> WORK TASK
Look through the data below and extract, unchanged, the lines from the one that contains "imaginary): 152.9 cm⁻¹" to the one that contains "functional: TASK", both included.

SUPPLIED INFORMATION Block Start

{"compound": "tetragonal KLaTi2O6", "space_group": "P4/mmm", "method": "revTPSS", "computed band gap [eV]": 1.90}
{"compound": "cubic Bi2O3", "space_group": "Fd-3m", "system": "-0.5% (111) biaxial strain", "experiment": "unstrained Bi2O3 (α): band gap = 2.85 eV (indirect)", "method": "HSE06@PBE", "computed band gap [eV]": 3.84}
{"compound": "trigonal GeBi2Sb2Se7", "space_group": "P3m1", "system": "+0.5% (0001) biaxial strain", "method": "HSE06@PBE", "remark": "doubtful: the step to a band edge, which was taken from another method's bands, may not hold here", "computed band gap [eV]": 0.30}
{"compound": "tetragonal FePt2Ni", "space_group": "P4/mmm", "method": "DFT (LDA)", "computed band gap [eV]": 0.00}
{"compound": "high quartz (SiO2)", "experiment": "SiO2 (P3221): optical gap = 8.5 eV (the onset of absorption, not the exciton's peak, at 80 K, by optical absorption, on a single crystal)", "method": "DFT-r2SCAN", "computed band gap [eV]": 6.04}
{"compound": "trigonal AsGa3N4", "space_group": "P3m1", "method": "PW91", "remark": "doubtful: the gap is so narrow that the bands may be crossed or inverted", "computed band gap [eV]": 0.09}
{"compound": "monoclinic ordered Sc0.75Al0.25N", "space_group": "C2/m", "system": "[100]–[010] shear strain: +4.5%", "method": "DFT-PBE", "computed band gap [eV]": 0.33}
{"compound": "monoclinic TaWMoSi6", "space_group": "Cm", "system": "[100]–[010] shear strain: +3%", "method": "DFT-PBE", "computed band gap [eV]": 0.00}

Calculated properties

MACE-MPA-0 (machine-learned potential) gives Ba4BiAsSb2O12 (space group I4/mmm) (remark: doubtful: the cell and its end members may not have kept one structure) an energy of mixing from Ba2BiSbO6 and Ba2AsSbO6 in the P4/mmm structure of -23.44 meV/atom.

r2SCAN+rVV10 shifted to the HSE06 gap gives Hg2CdSeS2 (Cmc21) a calculated absorption onset relative to the band gap of 0.04 eV, an energy at which direct absorption first reaches 10 per micrometre of 2.30 eV, an α_dir(589 nm) of 9.0 per μm and a theoretical maximum power conversion efficiency of a 0.5 μm thick solar cell from direct absorption of 26.0 %.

DFT results

1. Mn3NTe (No. 221): DFT-r2SCAN largest atomic moment 3.72 μB, magnetisation 0.00 T, size of the spin polarisation at Fermi level 0.00 %, lead of parallel spins over the best other order -281 meV per magnetic atom
2. Cu4Mn13Al11Te32 (No. 81): r2SCAN+rVV10 (remark: the magnetic order is undecided) largest atomic moment 4.35 μB, magnetisation 0.09 T, size of the spin polarisation at Fermi level 87 %, lead of parallel spins over the best other order -71 meV per magnetic atom
3. GdAgO3 (No. 57): DFT-r2SCAN largest atomic moment 6.87 μB, magnetisation 0.00 T, lead of parallel spins over the best other order -1 meV per magnetic atom
4. GdBiCr2O6 (No. 26): DFT-r2SCAN (remark: the magnetic order is undecided) largest atomic moment 6.86 μB, magnetisation 0.00 T, lead of parallel spins over the best other order -32 meV per magnetic atom
5. FeSc3O6 (No. 206): r2SCAN+U largest atomic moment 4.05 μB, magnetisation 0.00 T, lead of parallel spins over the best other order -4.3 meV per magnetic atom
6. Zr2CoNiGeSb (No. 11): DFT-r2SCAN largest atomic moment 1.11 μB, magnetisation 0.00 T, size of the spin polarisation at Fermi level 0.00 %, lead of parallel spins over the best other order -14 meV per magnetic atom
7. MnV5O12 (Pm): r2SCANh largest atomic moment 2.67 μB, magnetisation 0.54 T
8. Sc3HfN4 (No. 194): DFT-r2SCAN (remark: the magnetic order is undecided) largest atomic moment 0.11 μB, magnetisation 0.05 T, size of the spin polarisation at Fermi level 8 %
9. NiSc4N3 (No. 194): DFT-r2SCAN (remark: the magnetic order is undecided) largest atomic moment 0.23 μB, magnetisation 0.00 T, size of the spin polarisation at Fermi level 0.00 %, lead of parallel spins over the best other order -2 meV per magnetic atom
10. Ca3LaGe4 (No. 25): DFT-r2SCAN largest atomic moment 0.06 μB, magnetisation 0.02 T, size of the spin polarisation at Fermi level 3 %
11. Cs2FeO4 (Pnma): DFT-r2SCAN (remark: the magnetic order is undecided) largest atomic moment 1.28 μB, magnetisation 0.00 T, lead of parallel spins over the best other order -1 meV per magnetic atom
12. GdCuO2 (No. 62): DFT-r2SCAN largest atomic moment 6.85 μB, magnetisation 0.00 T, lead of parallel spins over the best other order -3 meV per magnetic atom
13. VMnCoGa (No. 216): DFT-r2SCAN largest atomic moment 2.24 μB, magnetisation 0.00 T, size of the spin polarisation at Fermi level 95 % [observed: VMnCoGa (alloy, Fm-3m): saturation moment per atom = 0.0925 μB (5 K, magnetization)]
14. NiPtO3 (No. 161): DFT-r2SCAN largest atomic moment 1.58 μB, magnetisation 0.00 T, lead of parallel spins over the best other order -36 meV per magnetic atom
15. Cu3HfO4 (No. 12): DFT-r2SCAN largest atomic moment 0.60 μB, magnetisation 0.00 T, lead of parallel spins over the best other order -11 meV per magnetic atom
16. Mg3NbN3F (No. 47): DFT-r2SCAN largest atomic moment 0.23 μB, magnetisation 0.00 T, size of the spin polarisation at Fermi level 0.00 %, lead of parallel spins over the best other order -6 meV per magnetic atom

Computed values

CdMgLa2 (P4/mmm)
functional: PET-OMat-S (machine-learned potential)
lowest optical phonon at the zone centre (negative if imaginary): 77.53 cm⁻¹

Ca2P2O7 (C2/m)
functional: PBEsol
formation energy: -2.83 eV per atom
measured: Ca2P2O7 (phase not stated): formation enthalpy = -3338.8 kJ/mol, or -3.1458 eV/atom (single crystal, 298 K)

orthorhombic MgSiN2, (001) in-plane biaxial strain of -0.8%
functional: r2SCAN
volume: 10.5 Å³ per atom

AlIn2LiCl6 (Fm-3m)
functional: HSE06+BSE
refractive index at 589 nm with excitons: 2.292

InAgCa2Se4 (I-42m)
functional: HSE06
calculated band gap: 2.28 eV

Al2Sc3N5 (C2/m)
functional: r2SCAN
remark: without LO-TO splitting
highest zone-center phonon: 699 cm⁻¹

Ti3GaB (Pm-3m)
functional: LDA
lowest optical phonon at the zone centre (negative if imaginary): 152.9 cm⁻¹

CdK2BrCl3 (Cm)
functional: PBEsol+D3
remark: doubtful: it includes the strain energy of another functional's geometry
energy of mixing from K2CdBr4 and K2CdCl4 in the C2/m structure: 6.711 meV/atom

Al4N3P (Pm)
functional: TASK
hole mass (harmonic mean over directions): 0.399 m_e

HgAg2SiSe3Te (Cm)
functional: optB86b-vdW
calculated band gap: 0.00 eV

Zn2Be2TeSe3 (C2)
functional: PBEsol
hole mass (harmonic mean over directions): 0.294 m_e
shear modulus (Hill average): 36.95 GPa
Young's modulus (Hill average): 93.61 GPa
highest zone-centre vibration of the computed cell: 507.9 cm⁻¹
energy of mixing from BeZnTe2 and BeZnSe2 in the I-42d structure: 17.33 meV/atom
Poisson's ratio (Hill average): 0.267

Zn2Nb3 (I4/mmm)
functional: MACE-MPA-0 (machine-learned potential)
remark: without LO-TO splitting
highest zone-center phonon: 195 cm⁻¹

AlPt2Mg (I4/mmm), fixed MgPt2In cell
functional: PBEsol
remark: without LO-TO splitting
highest zone-center phonon: 305 cm⁻¹

CuMoV2 (P4/nmm)
functional: MACE-MPA-0 (machine-learned potential)
elastic constant C44: 32.19 GPa
Poisson's ratio (Hill average): 0.379
longitudinal speed of sound in a polycrystal: 5.874 km/s
transverse speed of sound in a polycrystal: 2.595 km/s
elastic Debye temperature: 363.2 K

Au8Sn (I4/mmm)
functional: PBEsol
volume: 17.6 Å³ per atom

AlTi4Ge (I422)
functional: r²SCAN+SOC
formation energy: -0.44 eV per atom

Hg3SbAs2P3 (P31m)
functional: vdW-DF2
energy of mixing from HgAsP and HgSbP in the P3m1 structure: 1.493 meV/atom

HfMg2O4 (Fd-3m), at p = 12 GPa
functional: r2SCAN
volume: 10.6 Å³ per atom

GaBiO3 (Pcca), -2.4% strain applied along the [001] axis
functional: PBEsol
static dielectric constant: 23.1

Al2PN (P-4m2)
functional: HSE06
remark: doubtful: it includes the strain energy of another functional's geometry
energy of mixing from AlP and AlN in the F-43m structure: 312.7 meV/atom

Al3GaSbAs3 (P3m1)
functional: r2SCAN
electron effective mass: 0.10 electron masses

TeS2 (R-3m)
functional: evGW0@r²SCAN
calculated smallest direct gap: 1.074 eV

Ba2La2O2S3 (C2/m)
functional: r²SCAN+D3(BJ)-ATM
remark: doubtful: it includes the strain energy of another functional's geometry
formation energy: -2.91 eV per atom

Au4SnSiS6 (Cm)
functional: evGW0@r²SCAN
calculated band gap: 2.35 eV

First-principles data

[PET-OMat-S (machine-learned potential)] Fe3AuAlB7 in Pm: ΔHf = -0.01 eV atom⁻¹
[LAK] MnFeAlAs in P21 (remark: doubtful: it includes the strain energy of another functional's geometry): ΔHf = 0.08 eV atom⁻¹
[RPBE] LaAuCoGe2 in I-4m2 (remark: doubtful: it includes the strain energy of another functional's geometry): ΔHf = -0.40 eV atom⁻¹
[DFT (LDA)] BiSbSeTe2 in C2/m: ΔHf = -0.25 eV atom⁻¹
[MACE-MPA-0 (machine-learned potential)] MnPt3 in P4/mmm (remark: not the ground state): ΔHf = -0.38 eV atom⁻¹
[SevenNet-0 (machine-learned potential)] β-Ga2O3 in C2/m: ΔHf = -1.89 eV atom⁻¹ [measured: formation enthalpy = -1083.5 kJ/mol (298 K)]
[SCAN] SiSn in Pm-3m (remark: doubtful: it includes the strain energy of another functional's geometry): ΔHf = 0.67 eV atom⁻¹
[optB88-vdW] ScSbSe2Te in R3m: ΔHf = -0.88 eV atom⁻¹
[DFT-r2SCAN] Pb2WO5 in C2/m: ΔHf = -1.88 eV atom⁻¹
[LAK] Cd2Mg6S7Se in Cm (remark: doubtful: it includes the strain energy of another functional's geometry): ΔHf = -1.47 eV atom⁻¹
[DFT-r2SCAN] TiPtPd2Ge2 in P2/m (remark: doubtful: it includes the strain energy of another functional's geometry): ΔHf = -0.42 eV atom⁻¹
[SevenNet-l3i5 (machine-learned potential)] Zn2HfGeO6 in R3: ΔHf = -2.07 eV atom⁻¹
[PET-OMat-S (machine-learned potential)] B3Al3N4P2 in Cm: ΔHf = -0.67 eV atom⁻¹
[DFT-PBE] RuS2 in P63/mmc (remark: doubtful: it includes the strain energy of another functional's geometry): ΔHf = -0.13 eV atom⁻¹ [measured: RuS2 (Pa-3): formation enthalpy = -196.6 kJ/mol (298 K)]
[DFT (LDA)] MnCoAs in P4/nmm: ΔHf = -0.22 eV atom⁻¹
[rSCAN] Al2CoNi in P4/mmm: ΔHf = -0.63 eV atom⁻¹
[DFT-r2SCAN] SrBi in Cmcm: ΔHf = -0.86 eV atom⁻¹
[PET-OMat-S (machine-learned potential)] Sn3S2Se in Immm: ΔHf = -0.42 eV atom⁻¹
[DFT-PBEsol] ZrOS in I-4m2: ΔHf = -1.99 eV atom⁻¹
[MACE-MPA-0 (machine-learned potential)] ZnFeTe2 in Pmmm (remark: doubtful): ΔHf = 0.08 eV atom⁻¹
[DFT (LDA)] Sn2ZnO3 in P4/nmm: ΔHf = -1.33 eV atom⁻¹
[PET-OMAD-S (machine-learned potential)] Mo2SSe3 in P-6m2 (remark: doubtful: it includes the strain energy of another functional's geometry): ΔHf = -0.77 eV atom⁻¹
[SevenNet-l3i5 (machine-learned potential)] Ge2SbAuTe5 in P3m1: ΔHf = -0.08 eV atom⁻¹
[PET-MAD-S 1.6+D3(BJ) (machine-learned potential)] InGa3Se4 in P3m1: ΔHf = -0.67 eV atom⁻¹
[DFT-PBEsol] LiCo6P4 in P-6m2: ΔHf = -0.75 eV atom⁻¹
[DFT-PBE] YCo4B in P6/mmm, moments aligned ferromagnetically: ΔHf = -0.30 eV atom⁻¹
[DFT-PBE] ZrMoCN in R3m: ΔHf = -0.75 eV atom⁻¹
[DFT-PBE] Sr3Mg3FeBi4 in P63mc: ΔHf = -0.37 eV atom⁻¹
[PW91] BaAs2 in P6/mmm: ΔHf = -0.78 eV atom⁻¹
[MS2] Li2FCl in P4/mmm (remark: doubtful: it includes the strain energy of another functional's geometry): ΔHf = -2.24 eV atom⁻¹
[DFT-PBEsol] PtCu2 in C2/m (remark: doubtful: it includes the strain energy of another functional's geometry): ΔHf = -0.09 eV atom⁻¹
[WC] GeSO3 in P21/m (remark: doubtful: it includes the strain energy of another functional's geometry): ΔHf = -1.12 eV atom⁻¹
diamond cubic Si (Fd-3m), B on Si's site next to interstitial F, charge 0 by r2SCAN meta-GGA (remark: such values missed their lab check; one k-point can split like atoms by about 0.3 eV; the frozen core may make Si's shifts 10 to 20% too large) -> initial-state Si 2p core-level binding energy shift relative to the pristine crystal for an atom 1.2 Å from the defect center 1.03 eV, initial-state Si 2p BE shift vs. the perfect crystal (avg. of 2 atoms, 2.6 Å from defect center) 0.03 eV, initial-state Si 2p core-level binding energy shift relative to the pristine crystal for an atom 3.0 Å from the defect center 1.17 eV, initial-state Si 2p BE shift vs. the perfect crystal (avg. of 2 atoms, 3.1 Å from defect center) -0.02 eV, initial-state Si 2p core-level binding energy shift relative to the pristine crystal for an atom 3.3 Å from the defect center -0.05 eV, initial-state Si 2p BE shift vs. the perfect crystal (avg. of 2 atoms, 3.7 Å from defect center) 0.02 eV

SUPPLIED INFORMATION Block End

> RESPONSE TO THE EXERCISE
lowest optical phonon at the zone centre (negative if imaginary): 152.9 cm⁻¹

CdK2BrCl3 (Cm)
functional: PBEsol+D3
remark: doubtful: it includes the strain energy of another functional's geometry
energy of mixing from K2CdBr4 and K2CdCl4 in the C2/m structure: 6.711 meV/atom

Al4N3P (Pm)
functional: TASK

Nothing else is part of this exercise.